In a Wall Street Journal article centered on the US expanding our military presence in the Republic of China from vanishingly small to miniscule, there’s this meek remark from a “US official” regarding the training of RoC forces that that slightly larger presence would be carrying out:

One of the difficult things to determine is what really is objectionable to China. We don’t think at the levels that we’re engaged in and are likely to remain engaged in the near future that we are anywhere close to a tipping point for China….

Leaving aside the question of to which China this person is referring (the timidity of the Biden and so many predecessor administrations makes that transparent, anyway), it doesn’t matter what is objectionable to the People’s Republic of China regarding our presence in the RoC. The PRC has no legitimate interest in the goings-on with respect to the RoC.

Full stop.

Lobbyists

In particular, lobbyists representing the interests of the People’s Republic of China and companies domiciled there.

It turns out that the multinational retail and tech conglomerate Alibaba—headquartered in Hangzhou, Zhejiang, PRC—has lobbied, and donated lots of money to, American politicians, to the tune of $2.5 million just last year.

And this, via Voice of America:

Public information shows that Mercury, a lobbying firm, lobbied the White House repeatedly on behalf of Alibaba on technology policy issues, access to US capital markets, issues related to e-commerce, and small- and medium-sized enterprise export promotion.

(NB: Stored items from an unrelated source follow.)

Calculated properties

revTPSS run on monoclinic CoFeB₂ (P2₁/m) finished: density of states N(E) averaged over approximately E_F ± 0.2 eV = 0.589 states/eV per atom, near-E_F spin polarization = -68.10 %, highest spin magnetic moment among all atomic sites = 1.090 Bohr magnetons
DFT-PBEsol run on hexagonal Al₅CuAu₄ (P6̄m2) finished: density of states N(E) averaged over approximately E_F ± 0.2 eV = 0.397 states/eV per atom
DFT (r2SCAN) run on tetragonal dimolybdenum nitride, (001) biaxial strain, ε_∥ = +2%, ε_⊥ = 0 finished: density of states N(E) averaged over approximately E_F ± 0.2 eV = 0.683 states/eV per atom, E(ε) − E(0) = 20.86 meV atom⁻¹, mean in-plane stress σ_∥ (positive = tensile) = 13.45 GPa
DFT-PBE run on Ce2Cl3Br3 (Pm), -3.6% uniaxial strain along [010] finished: density of states N(E) averaged over approximately E_F ± 0.2 eV = 1.453 states/eV per atom, near-E_F spin polarization = 100 %, highest spin magnetic moment among all atomic sites = 0.986 Bohr magnetons, E(ε) − E(0) = 2.508 meV atom⁻¹, σ_uniaxial (tensile > 0) = -0.956 GPa
DFT-PBEsol run on rhombohedral AuPd (R3̄m), (0001) biaxial strain, ε_∥ = +2.25%, ε_⊥ = 0 finished: density of states N(E) averaged over approximately E_F ± 0.2 eV = 0.676 states/eV per atom, ⟨v_F⟩ = 4.880 10⁵ m/s, E(ε) − E(0) = 18.88 meV atom⁻¹, mean in-plane stress σ_∥ (positive = tensile) = 8.040 GPa
DFT-PBE run on ReWSe₃Te, sheet finished: density of states N(E) averaged over approximately E_F ± 0.2 eV = 0.437 states/eV per atom
RPBE run on tetragonal NbVCN (P4/mmm), (001) in-plane biaxial strain of -2.4% finished: density of states N(E) averaged over approximately E_F ± 0.2 eV = 0.484 states/eV per atom, ⟨v_F⟩ = 5.711 10⁵ m/s
DFT (LDA) run on hexagonal GaTi₂ (P6₃/mmc), under uniaxial strain of +2% in the [112̄0] direction, other dimensions fixed finished: density of states N(E) averaged over approximately E_F ± 0.2 eV = 1.252 states/eV per atom
PBE+D3(BJ) run on trigonal BiAuSe₂ (P3m1) finished: density of states N(E) averaged over approximately E_F ± 0.2 eV = 0.255 states/eV per atom, ⟨v_F⟩ = 4.116 10⁵ m/s
rev-vdW-DF2 run on hexagonal B₂NAs (P6̄m2), lattice fixed to that of B₂NP finished: density of states N(E) averaged over approximately E_F ± 0.2 eV = 0.011 states/eV per atom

That brings me to my beef about lobbyists and the White House. It’s one thing (however questionable or legitimate) for lobbyists to jawbone White House officials on behalf of companies, whether foreign or domestic. It should be unacceptable for lobbyists to jawbone White House officials on behalf of foreign governments—which in the case of the PRC, includes all businesses domiciled there, since all of those businesses are arms of the PRC’s intelligence community under that nation’s 2017 national intelligence law.

Foreign governments, in particular the PRC government, already have professional, talented, and perfectly suited lobbyists to White House officials: those governments’ Ambassadors and ambassadorial staff personnel. No one else should be lobbying.

Yet Another Reason

…to stop trading with and to bar exports altogether to (and imports from) the People’s Republic of China.

A US manufacturer of X-ray equipment had a decade-old patent invalidated by a Chinese legal panel. A Spanish mobile-antenna designer lost a similar fight in a Shanghai court. Another Chinese court ruled that a Japanese conglomerate broke antitrust law by refusing to license its technology to a Chinese rival.

This is the PRC weaponizing its legal system as that nation prosecutes the economic axis of its cold war against the US and against the West in general.

This goes further, to include efforts to extend PRC legal jurisdiction into other nations:

In December, the EU sued China in the World Trade Organization on behalf of Swedish telecom-equipment maker Ericsson AB and other companies, complaining that China has barred EU companies from suing to protect their patents in courts outside China. The EU called China’s policy “extremely damaging,” saying Chinese companies requested the intervention “to pressure patent right holders to grant them cheaper access to European technology.”

This is just naked theft by a nation that insists on using its laws and courts as weapons of war rather than as tools for protecting its citizens.

It’s time for us and for the EU to stop technology transfers—under any guise—to the PRC, and that must include what I wrote in my lede: bar all exports to the PRC and stop trading with that enemy nation. The transition will be deucedly expensive, but it’ll only get more so the longer we dither and delay taking that step.